Never did their city appear more like the capital of an empire than when its shabbiness was transformed into a realm of fantasy. Whole theatres might be raised, adorned with marble columns, their floors made of glass or gilded floorboards, filled with bronze statues and dazzling trompe l’oeils – and yet the theatres themselves were merely sets. Thrown up to stage a festival, they would be torn down brutally the moment it had finished. Only once, back in 154, had the censors licensed the construction of a permanent theatre, but even as it was nearing completion, prominent at the base of the Palatine, opinion in the Senate had hardened against it and it had been dismantled, block by block. The result, still apparent nearly a century later, was a powerful incongruity: Rome, mistress of the world, lacked what even the most provincial towns in Italy possessed: a theatre built of stone.

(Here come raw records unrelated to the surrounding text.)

Simulation summary

- KYSe2 (space group R-3m): r2SCAN+rVV10 V/N 28.5 Å³/atom
- Li2YBiTe4 (space group P2/m): r2SCAN+rVV10 energy above the ground-state hull 10 meV per atom, cohesive energy E_c 3.58 eV atom⁻¹, ρ 5.90 g/cm³, SOC-corrected formation energy -1.023 eV atom⁻¹
- BaCu2MnCl8 (space group C2/m): r2SCAN+U+rVV10 CBM effective mass 1.80 m0
- YZn2Ga (space group Amm2): r2SCAN imaginary part of the interband dielectric function at 0.5 eV 35, imaginary part of the interband dielectric function at 0.75 eV 40, imaginary part of the interband dielectric function at 1 eV 36, imaginary part of the interband dielectric function at 1.25 eV 30, imaginary part of the interband dielectric function at 1.5 eV 29, imaginary part of the interband dielectric function at 2 eV 25
- Hf2Cr3Fe (space group C2/m): r2SCAN formation energy 0.04 eV atom⁻¹
- C4H8O2S2 (space group P2_1/c): r2SCAN+rVV10 electric field gradient (EFG) V_zz at oxygen nuclei 16.4 ×10²¹ V/m², EFG asymmetry (O) 0.24, modulus of the oxygen nuclear quadrupole coupling e²Qq/h 10.1 MHz, maximum oxygen nuclear quadrupole resonance (NQR) frequency 3.00 MHz, electric field gradient (EFG) V_zz at sulfur nuclei -18.7 ×10²¹ V/m², EFG asymmetry (S) 0.36
- FeIr5Al6 (space group Cmmm): r2SCAN V/N 13.1 Å³/atom
- Y3BiO7 (space group P-1): r2SCAN shifted to the HSE06 gap n(0) 2.05, high-frequency dielectric constant 4.18, refractive index n (λ = 589 nm) 2.11, optical anisotropy Δn in the long-wavelength limit 0.079, 589 nm birefringence 0.088, reciprocal dispersive power 19
- Sc2AgSn4 (space group I4/mmm): r2SCAN Drude plasma energy ħΩ_p 5.36 eV, √⟨v_F²⟩ 7.74 ×10⁵ m/s, ρλ 14.4 ×10⁻¹⁶ Ω m², plasma frequency along the direction where it is lowest 4.60 eV, largest principal plasma frequency 5.70 eV, ρ × λ (best axis) 13.4 ×10⁻¹⁶ Ω m²
- YNi4As2 (space group R-3m): r2SCAN electric field gradient (EFG) V_zz at yttrium nuclei -2.84 ×10²¹ V/m², EFG asymmetry (Y) 0.00, electric field gradient (EFG) V_zz at arsenic nuclei -4.44 ×10²¹ V/m², EFG asymmetry (As) 0.00, modulus of the arsenic nuclear quadrupole coupling e²Qq/h 33.4 MHz, maximum arsenic nuclear quadrupole resonance (NQR) frequency 16.7 MHz
- CuCd(AsO4)(OH) (space group Pnma): r2SCAN net magnetization 0.00 μB/atom
- YRuAl (space group Pbcm): r2SCAN Bader partial charge averaged over Y sites 1.58 e, Bader partial charge averaged over Ru sites -2.84 e, Bader partial charge averaged over Al sites 1.27 e
- Sb2TeI (space group R-3m): r2SCAN+rVV10 calculated band-gap energy 0.36 eV
- BaAgZnSb2 (space group I-4m2): r2SCAN+rVV10 V/N 27.1 Å³/atom
- Li2La2Rh4B (space group I4/mmm): r2SCAN Rh–B nearest-neighbor distance 2.08 Å, Li–B nearest-neighbor distance 2.40 Å, La–Rh nearest-neighbor distance 2.95 Å
- SnVF4 (space group Cmmm): r2SCAN+U VBM offset between the two spin channels 1.84 eV, opposite-spin conduction band edge above the CBM 0.03 eV
- C11H18Cl2N4OZn (space group P-1): r2SCAN+rVV10 Zn–Cl nearest-neighbor distance 2.22 Å, H–Cl nearest-neighbor distance 2.25 Å
- Sr2LaSi6 (space group P6/mmm): r2SCAN V/N 22.4 Å³/atom
- TaNiAs2 (space group Pnma): r2SCAN perceptual lightness L* 74, redness (a*) 2, CIE b* 3, chroma C* 3
- Ca2Au4InGe3 (space group P-4m2): r2SCAN K_0 81 GPa
- La4Zr3O12 (space group P1): r2SCAN modulus of rigidity (G) 53.5 GPa, E-modulus 138 GPa, Poisson ratio (ν) 0.29, ρ 6.07 g/cm³, bulk modulus 96.8 GPa, universal anisotropy index A^U 1.4
- SrCaMnO4 (space group I4mm): r2SCAN+U shifted to the HSE06 gap calculated excess of the optical onset over the energy gap 0.22 eV, energy at which direct absorption first reaches 10 per micrometre 3.40 eV, optical absorption coefficient for vertical transitions at a wavelength of 589 nm 0.00 per μm, ideal solar conversion efficiency of a 0.5 micron thick PV cell without phonon-assisted absorption 8.5 %
- CeFe2Al8 (space group Pbam): r2SCAN mean Ce Bader volume 21.5 Å³, mean Fe Bader volume 29.8 Å³, mean Al Bader volume 12.2 Å³
- CuHg2F8 (space group C2/m): r2SCAN mean Cu Bader volume 6.7 Å³, mean Hg Bader volume 15.8 Å³, mean F Bader volume 13.0 Å³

To many citizens, this remained a source of pride, an emphatic demonstration of republican virtue and a guarantee of that ‘peculiar manliness which has always distinguished the Roman people’.1 To others, it was an embarrassment. Pompey, for instance, swaggering his way around the East, had resented being upstaged by the splendours of Greek architecture, regarding it as an affront to his own prestige and that of Rome. Having looted everything from wine-coolers to balsam trees for his triumph, he had rounded off his pilfering by having sketches drawn of the great theatre of Mitylene, planning to build a copy of it, ‘only larger and more magnificent’.2 Even as the debris from his triumph was being swept up, Pompey’s labourers were moving in on the Campus Martius. Flat, empty and close to the Forum, nothing more tempting to a developer could have been imagined – and Pompey had never been good at resisting temptation. The monumentalism of his plans was obvious from the start. He claimed, disingenuously, that he was building a temple to Venus and that the seats were designed as steps leading upwards to the shrine, but nobody was fooled. Once again, as had happened throughout Pompey’s career, precedent was being trampled with cavalier abandon. Not that Pompey himself was remotely bothered. The money being spent was his own, after all. What else should he spend his fortune on if not a gift to the Roman people?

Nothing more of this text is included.